Rocket From The Tombs 30 Seconds Over Tokyo

Rocket from the Tombs might have only existed as a name in a footnote… but then came the internet, and the knowledge of a continued and widespread interest in this proto-band propelled the release of The Day the Earth Met the… Rocket from the Tombs, 19 tracks comprised from radio and concert recordings from the band’s short life. And what an amazing racket it is. My view is skewed and insular, but it’s difficult to believe this sort of music existed in Cleveland in the early ’70s. The jagged urgency of these songs is still stunning and compelling. In fact, listened to back-to-back, the original “Sonic Reducer” makes the Dead Boys’ version sound polished and mundane in comparison.

Sonic Reducer

Rocket from the Tombs reformed in 2003, bringing Television’s Richard Lloyd along, to play the Disastodrome festival, which they followed up with their own tour and the band’s first recorded album, Rocket Redux.
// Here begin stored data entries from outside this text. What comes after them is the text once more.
| compound | symmetry | lab value | theory | result |
|---|---|---|---|---|
| RbMnPuO6 | P312 | - | r2SCAN+U | formation energy per atom -2.07 eV per atom |
| Rb3Mn4F12 | Im-3m | - | r2SCAN+U | colour parameter L* 8; CIELAB a* (+ red, − green) -3; b* -12; CIELAB chroma C* 13 |
| Sr2RhPdIn4 | Amm2 | - | r2SCAN | colour parameter L* 75; CIELAB a* (+ red, − green) 2; b* 1; CIELAB chroma C* 2 |
| C13H10ClN3OS | P-1 | - | r2SCAN+rVV10 | first-neighbor distance r(C–Cl) 1.74 Å |
| SrRhZn11 | C2/m | - | r2SCAN | incompressibility 83 GPa |
| Mn4Fe3Al | Immm | - | r2SCAN | formation energy per atom -0.06 eV per atom |
| Sr2IrP | Amm2 | - | r2SCAN+rVV10 | per-atom electron population of the occupied Ir(5d) states 8.6; barycentre of the filled part of the Ir 5d band referenced to the Fermi energy -2.47 eV; per-atom electron population of the occupied P(3p) states 4.3; barycentre of the filled part of the P 3p band referenced to the Fermi energy -3.64 eV |
| RhIrPd2 | R3m | - | r2SCAN | mean atomic volume 14.4 A^3/atom |
| BiMnGaO5 | Pbam | - | r2SCAN+U | B/G 2.16; longitudinal sound velocity 6.16 km/s; transverse speed of sound 3.29 km/s; average sound velocity 3.68 km/s; θD 485 K; minimum lattice thermal conductivity 1.4 W m-1 K-1 |
| Ga4Al2Sn | P-1 | - | r2SCAN | bulk resistivity times mean free path along the axis where the product is largest 9.35 ×10⁻¹⁶ Ω m² |
| Rb4IBr2Cl | Imma | - | r2SCAN+rVV10 | average QTAIM atomic volume of Rb 29.9 Å³; average QTAIM atomic volume of I 59.8 Å³; average QTAIM atomic volume of Br 49.4 Å³; average QTAIM atomic volume of Cl 43.6 Å³ |
| orthorhombic erbium orthoferrite | - | - | r2SCAN+U | main component Vzz of the EFG tensor at Fe 1.46 ×10²¹ V/m²; (Vxx − Vyy)/Vzz at the Fe site 0.97 |
| Pd4Ge | Cmmm | - | r2SCAN | unscreened Drude plasma energy 5.28 eV; minimum Drude plasma frequency over polarization directions 4.66 eV; quasi-static Q_LSPR (−ε1/ε2) at 633 nm 0.20; solar absorptance of an opaque sample 39 %; visible light transmittance of a 10 nm film 27 %; spectral width of the hyperbolic regime 0.00 eV |
| perovskite rubidium calcium hydride | - | - | r2SCAN | average net Bader charge per Rb atom 0.79 e; average net Bader charge per Ca atom 1.51 e; average net Bader charge per H atom -0.77 e |
| YPd2Pt | P4/mmm | - | r2SCAN | Y 4d PDOS at EF (states/eV/Y atom) 0.32; Pd 4d PDOS at EF (states/eV/Pd atom) 0.31; Pt 5d PDOS at EF (states/eV/Pt atom) 0.50 |
| CaRh3Si7 | R-3c | - | r2SCAN | λ_dip (reflectance) 570 nm; reflectivity at the dip wavelength 43 % |
| NiRu4Ir5 | P4/mmm | - | r2SCAN | bulk resistivity times mean free path along the axis where the product is largest 9.33 ×10⁻¹⁶ Ω m²; spin polarization of the current -1 % |
| RbSi3As3 | Pbam | - | HSE06 | calculated energy gap 1.95 eV |
| RbH2BrF8 | C2/m | - | r2SCAN with spin–orbit coupling | hole-band spin splitting 0.00 meV; VB spin-splitting coefficient α 0.00 eV Å; conduction-band spin splitting 0.00 meV; linear spin-splitting coefficient of the conduction band 0.00 eV Å |
| RbCdGeAs2 | P-1 | - | r2SCAN+rVV10 | incompressibility 29 GPa |
| thallium chloride | Cmcm | TlCl (phase not stated): hole mass = 0.58 m_e (longitudinal, polaron mass, 100 ellipsoid, at 5 K or lower, cyclotron resonance) | r2SCAN+rVV10 | in-plane effective electron mass m*e,∥ 0.33 m_e; density of states effective mass for electrons 0.56 m_e; effective density of states in the conduction band at 300 K 1.1e+19 cm^-3; E_CB2 − E_CB1 0.58 eV; hole effective mass mp* 0.55 m_e; in-plane mh* 0.48 m_e |
| YScZn4 | P6/mmm | - | r2SCAN | mean atomic volume 18.6 A^3/atom |
| Ca6Mg7 | R-3m | - | r2SCAN | average net Bader charge per Ca atom 0.99 e; average net Bader charge per Mg atom -0.85 e |
| Cr2CoIr9 | P4/mmm | - | r2SCAN | magnetisation μ0M 0.014 T; DOS spin polarization at EF 24 % |
| Yb4Mg4Fe3H22 | P-43m | - | r2SCAN | incompressibility 72 GPa |
| CaZnMn3Si5O15 | P-1 | - | r2SCAN+U | ∂Eg/∂p -8.7 meV/GPa; calculated band-gap deformation potential dE_g/d ln V 0.95 eV; calculated dE_g^dir/d ln V 1.08 eV; slope of ln(magnetic moment) vs. ln(volume) 0.05; bulk modulus (K) 109 GPa |
| WCo2B4 | Immm | - | r2SCAN | bulk resistivity times mean free path along the axis where the product is largest 24.1 ×10⁻¹⁶ Ω m² |
| CsAgBi2O4 | C2/m | - | r2SCAN+rVV10 | hole effective mass mh* at 26° to the [101] axis 0.92 m_e; effective mass of holes in the b direction 2.7 m_e; hole effective mass mh* at 19° to the [10−1] axis 4.8 m_e |
| TiTaCAs | P-6m2 | - | r2SCAN | formation energy per atom -0.89 eV per atom |
| Nb4InAlC2 | P-6m2 | - | r2SCAN | shear modulus μ 112 GPa; E 276 GPa; Poisson's ratio ν 0.24; theoretical density 7.34 g/cm^3; bulk modulus (K) 176 GPa; universal elastic anisotropy index 0.11 |
| Li4BaCu3F12 | Im-3 | - | r2SCAN | density of states effective mass for electrons 45 m_e; effective density of states in the conduction band at 300 K 7.5e+21 cm^-3; gap to the next-higher conduction band in the same spin channel 0.00 eV; energy separation to the opposite-spin conduction band minimum 3.38 eV; hole effective mass mp* 34 m_e; valence-band density-of-states effective mass 18 m_e |
| Zr2RhIrGe2 | Pmc2_1 | - | r2SCAN | first-neighbor distance r(Rh–Ge) 2.49 Å; first-neighbor distance r(Ir–Ge) 2.50 Å; first-neighbor distance r(Zr–Ge) 2.83 Å |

Since then, the band has been ebbing and flowing through each other’s orbits, writing new material, then straggling off again, but they did manage to release a single, “I Sell Soul/Romeo & Juliet”, this past spring (which was, according to Ubu Projex, recorded at the Red Roof Inn in Mentor, Room 146 – so, now you know where to stay if you find yourself in Mentor for some ungodly reason).